■ What this task involves
According to the passage on stock market terms below, how is a company's market capitalization calculated?

When you start learning about investing, the language that professional investors use can be daunting and difficult to keep up with. In this short note, we will look at some of the most common phrases for beginners, also look out for the lingo for more advanced investors that will follow!
As we have now learned, investing in the stock market can be an excellent way to build wealth over time. However, getting started can be difficult, especially if you are unfamiliar with the language used by investors and traders. I’ve compiled a list of common stock market terms and definitions below to help you feel more at ease with the terminology.
You’ll be better equipped to make informed investment decisions and navigate the complex world of the stock market if you understand these terms. Let’s get this party started!
Stock – A share in the ownership of a company – for example, if you buy one share in META, you own a small piece of the company and become a small shareholder.
Dividend – A portion of a company’s profits that is paid out to shareholders – once you own the company, the idea is that you grow your wealth, this can be through the price rising, or the company paying you a dividend. Be aware that not all stocks pay dividends.
Market capitalisation – The total value of a company’s outstanding shares of stock – this is an easy calculation, you just need to multiply the share price by the number of shares outstanding, have a look at our stock pages for more on this.

■ Information provided
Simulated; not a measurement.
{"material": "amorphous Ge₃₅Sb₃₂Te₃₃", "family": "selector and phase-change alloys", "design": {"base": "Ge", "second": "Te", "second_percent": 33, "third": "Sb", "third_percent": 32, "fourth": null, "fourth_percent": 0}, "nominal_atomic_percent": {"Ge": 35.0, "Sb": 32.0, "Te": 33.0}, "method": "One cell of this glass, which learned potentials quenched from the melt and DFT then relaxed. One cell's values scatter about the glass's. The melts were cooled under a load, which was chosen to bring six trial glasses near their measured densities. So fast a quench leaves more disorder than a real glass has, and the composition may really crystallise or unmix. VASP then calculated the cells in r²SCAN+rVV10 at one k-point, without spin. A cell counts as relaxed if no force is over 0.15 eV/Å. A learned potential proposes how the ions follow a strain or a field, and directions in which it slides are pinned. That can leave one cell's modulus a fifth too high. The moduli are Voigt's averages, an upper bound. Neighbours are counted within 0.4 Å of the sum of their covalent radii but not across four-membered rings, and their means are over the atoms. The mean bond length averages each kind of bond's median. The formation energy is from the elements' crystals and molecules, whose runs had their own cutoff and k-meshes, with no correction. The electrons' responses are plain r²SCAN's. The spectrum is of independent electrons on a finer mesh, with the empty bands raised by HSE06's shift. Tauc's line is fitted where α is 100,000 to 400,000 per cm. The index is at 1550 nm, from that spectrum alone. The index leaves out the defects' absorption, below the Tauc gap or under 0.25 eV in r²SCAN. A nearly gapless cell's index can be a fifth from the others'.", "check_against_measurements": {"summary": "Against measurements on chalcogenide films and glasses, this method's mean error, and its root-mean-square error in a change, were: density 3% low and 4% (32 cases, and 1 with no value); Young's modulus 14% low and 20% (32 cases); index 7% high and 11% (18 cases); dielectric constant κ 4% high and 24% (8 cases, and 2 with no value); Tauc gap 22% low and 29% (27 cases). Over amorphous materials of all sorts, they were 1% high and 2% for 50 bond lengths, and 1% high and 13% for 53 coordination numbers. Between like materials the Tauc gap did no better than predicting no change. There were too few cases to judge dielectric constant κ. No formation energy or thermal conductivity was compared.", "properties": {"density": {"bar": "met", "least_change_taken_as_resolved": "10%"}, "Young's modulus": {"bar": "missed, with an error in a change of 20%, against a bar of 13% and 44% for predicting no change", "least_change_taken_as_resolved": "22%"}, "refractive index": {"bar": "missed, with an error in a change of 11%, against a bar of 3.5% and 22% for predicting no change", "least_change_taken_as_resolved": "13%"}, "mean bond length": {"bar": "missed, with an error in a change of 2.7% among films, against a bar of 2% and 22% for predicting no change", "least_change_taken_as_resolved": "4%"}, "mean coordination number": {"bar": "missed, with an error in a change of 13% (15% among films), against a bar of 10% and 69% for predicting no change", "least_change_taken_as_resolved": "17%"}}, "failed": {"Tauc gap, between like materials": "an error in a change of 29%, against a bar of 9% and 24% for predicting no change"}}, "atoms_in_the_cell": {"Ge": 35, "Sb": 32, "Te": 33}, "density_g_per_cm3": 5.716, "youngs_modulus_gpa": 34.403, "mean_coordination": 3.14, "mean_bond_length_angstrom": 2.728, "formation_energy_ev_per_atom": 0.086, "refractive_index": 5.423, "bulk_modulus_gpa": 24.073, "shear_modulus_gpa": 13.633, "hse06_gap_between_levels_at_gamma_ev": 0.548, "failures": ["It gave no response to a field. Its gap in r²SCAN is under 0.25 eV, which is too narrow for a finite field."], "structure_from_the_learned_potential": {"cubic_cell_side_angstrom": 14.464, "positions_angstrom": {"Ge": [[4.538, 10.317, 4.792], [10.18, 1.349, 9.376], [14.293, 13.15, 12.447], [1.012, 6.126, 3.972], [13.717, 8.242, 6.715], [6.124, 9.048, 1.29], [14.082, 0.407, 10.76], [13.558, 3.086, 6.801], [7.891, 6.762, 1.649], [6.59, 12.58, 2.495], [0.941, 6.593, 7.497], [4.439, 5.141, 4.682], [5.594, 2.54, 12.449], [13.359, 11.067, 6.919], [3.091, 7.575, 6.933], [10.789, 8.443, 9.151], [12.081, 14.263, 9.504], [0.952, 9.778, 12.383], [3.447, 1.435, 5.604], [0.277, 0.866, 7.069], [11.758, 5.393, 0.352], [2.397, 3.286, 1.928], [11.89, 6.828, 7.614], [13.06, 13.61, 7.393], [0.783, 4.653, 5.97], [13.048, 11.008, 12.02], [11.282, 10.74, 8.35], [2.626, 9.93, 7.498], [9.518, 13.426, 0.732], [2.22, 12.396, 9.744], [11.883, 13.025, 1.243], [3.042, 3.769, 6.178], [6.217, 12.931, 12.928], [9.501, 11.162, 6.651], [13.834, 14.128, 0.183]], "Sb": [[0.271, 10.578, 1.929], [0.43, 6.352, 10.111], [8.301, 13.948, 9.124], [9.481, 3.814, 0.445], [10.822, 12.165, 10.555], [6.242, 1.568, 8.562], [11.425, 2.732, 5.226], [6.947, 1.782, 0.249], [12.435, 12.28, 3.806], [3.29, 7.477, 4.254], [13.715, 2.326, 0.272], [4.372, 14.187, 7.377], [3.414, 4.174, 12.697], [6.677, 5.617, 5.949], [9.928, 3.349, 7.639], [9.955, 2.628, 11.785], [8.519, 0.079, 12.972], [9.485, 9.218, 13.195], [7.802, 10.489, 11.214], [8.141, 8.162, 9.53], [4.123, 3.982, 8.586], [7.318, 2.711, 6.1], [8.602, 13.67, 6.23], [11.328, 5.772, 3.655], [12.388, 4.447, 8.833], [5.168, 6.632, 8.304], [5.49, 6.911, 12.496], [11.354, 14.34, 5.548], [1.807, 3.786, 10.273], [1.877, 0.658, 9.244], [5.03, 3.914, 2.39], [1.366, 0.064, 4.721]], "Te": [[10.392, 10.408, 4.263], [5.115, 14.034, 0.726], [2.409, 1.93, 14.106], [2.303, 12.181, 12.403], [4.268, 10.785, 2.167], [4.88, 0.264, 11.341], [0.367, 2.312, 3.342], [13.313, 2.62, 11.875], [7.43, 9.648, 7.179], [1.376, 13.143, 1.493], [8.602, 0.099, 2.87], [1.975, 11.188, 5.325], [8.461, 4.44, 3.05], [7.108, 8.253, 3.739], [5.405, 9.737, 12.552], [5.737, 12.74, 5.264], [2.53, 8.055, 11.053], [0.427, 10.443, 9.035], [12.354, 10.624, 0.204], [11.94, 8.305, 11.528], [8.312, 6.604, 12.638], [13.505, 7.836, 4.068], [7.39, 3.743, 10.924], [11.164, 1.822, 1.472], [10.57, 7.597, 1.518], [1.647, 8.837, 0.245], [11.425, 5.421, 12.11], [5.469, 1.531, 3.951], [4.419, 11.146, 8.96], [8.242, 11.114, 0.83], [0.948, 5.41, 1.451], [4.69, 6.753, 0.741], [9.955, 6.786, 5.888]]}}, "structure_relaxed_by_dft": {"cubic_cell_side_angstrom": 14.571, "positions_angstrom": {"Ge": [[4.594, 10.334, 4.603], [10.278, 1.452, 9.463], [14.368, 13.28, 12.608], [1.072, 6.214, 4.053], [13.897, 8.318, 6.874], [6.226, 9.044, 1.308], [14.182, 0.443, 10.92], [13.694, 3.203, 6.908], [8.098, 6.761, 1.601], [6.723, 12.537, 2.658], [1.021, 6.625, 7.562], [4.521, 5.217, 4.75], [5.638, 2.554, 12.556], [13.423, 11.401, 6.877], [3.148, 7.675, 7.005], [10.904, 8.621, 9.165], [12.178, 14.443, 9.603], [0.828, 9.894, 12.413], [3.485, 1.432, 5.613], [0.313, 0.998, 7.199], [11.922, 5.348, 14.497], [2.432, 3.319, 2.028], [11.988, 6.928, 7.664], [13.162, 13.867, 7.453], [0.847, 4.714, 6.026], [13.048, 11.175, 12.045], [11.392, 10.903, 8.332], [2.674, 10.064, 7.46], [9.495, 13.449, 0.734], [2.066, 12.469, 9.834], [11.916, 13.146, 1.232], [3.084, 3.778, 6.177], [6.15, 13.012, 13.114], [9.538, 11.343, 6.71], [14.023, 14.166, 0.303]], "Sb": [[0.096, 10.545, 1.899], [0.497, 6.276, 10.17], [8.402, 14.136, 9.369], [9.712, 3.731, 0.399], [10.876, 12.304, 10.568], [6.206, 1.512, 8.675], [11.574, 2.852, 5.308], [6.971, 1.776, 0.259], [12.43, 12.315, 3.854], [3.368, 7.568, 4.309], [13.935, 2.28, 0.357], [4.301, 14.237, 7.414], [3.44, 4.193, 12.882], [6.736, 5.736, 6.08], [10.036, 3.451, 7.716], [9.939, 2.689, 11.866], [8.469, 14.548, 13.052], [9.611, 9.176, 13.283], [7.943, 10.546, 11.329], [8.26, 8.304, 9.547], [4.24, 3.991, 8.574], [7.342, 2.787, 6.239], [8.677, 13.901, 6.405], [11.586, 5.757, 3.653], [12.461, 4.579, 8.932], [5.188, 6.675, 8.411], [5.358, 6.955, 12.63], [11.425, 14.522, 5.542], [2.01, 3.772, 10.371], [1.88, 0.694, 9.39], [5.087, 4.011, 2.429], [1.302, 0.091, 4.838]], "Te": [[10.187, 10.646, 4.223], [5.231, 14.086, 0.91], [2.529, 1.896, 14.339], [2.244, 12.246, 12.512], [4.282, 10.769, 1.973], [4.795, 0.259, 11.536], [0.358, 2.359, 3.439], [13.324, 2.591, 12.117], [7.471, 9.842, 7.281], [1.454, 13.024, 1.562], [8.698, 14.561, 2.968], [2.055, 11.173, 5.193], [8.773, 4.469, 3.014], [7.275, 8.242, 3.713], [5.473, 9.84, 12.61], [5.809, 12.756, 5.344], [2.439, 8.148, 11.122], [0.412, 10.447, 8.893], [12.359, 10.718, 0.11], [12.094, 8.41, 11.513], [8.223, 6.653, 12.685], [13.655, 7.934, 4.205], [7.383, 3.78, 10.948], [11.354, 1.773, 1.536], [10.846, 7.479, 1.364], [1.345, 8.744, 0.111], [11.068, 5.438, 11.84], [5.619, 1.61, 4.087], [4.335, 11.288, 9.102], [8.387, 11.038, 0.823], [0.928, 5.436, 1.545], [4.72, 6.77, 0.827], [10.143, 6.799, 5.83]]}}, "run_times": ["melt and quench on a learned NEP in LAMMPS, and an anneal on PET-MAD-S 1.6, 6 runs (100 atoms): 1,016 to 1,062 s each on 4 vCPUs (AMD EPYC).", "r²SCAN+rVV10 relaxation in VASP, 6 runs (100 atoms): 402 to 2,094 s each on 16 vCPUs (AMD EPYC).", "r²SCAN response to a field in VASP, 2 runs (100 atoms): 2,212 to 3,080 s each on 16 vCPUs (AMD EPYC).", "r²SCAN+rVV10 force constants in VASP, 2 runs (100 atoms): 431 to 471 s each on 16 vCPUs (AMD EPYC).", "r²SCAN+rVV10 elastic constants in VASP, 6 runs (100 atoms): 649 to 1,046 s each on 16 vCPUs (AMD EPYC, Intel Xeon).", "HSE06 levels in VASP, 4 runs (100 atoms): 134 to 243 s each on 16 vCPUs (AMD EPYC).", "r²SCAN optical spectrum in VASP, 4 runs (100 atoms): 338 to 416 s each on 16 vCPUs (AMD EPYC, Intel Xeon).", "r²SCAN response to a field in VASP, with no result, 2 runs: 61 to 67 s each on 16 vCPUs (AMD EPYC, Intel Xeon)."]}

■ Task output
By multiplying the share price by the number of shares outstanding.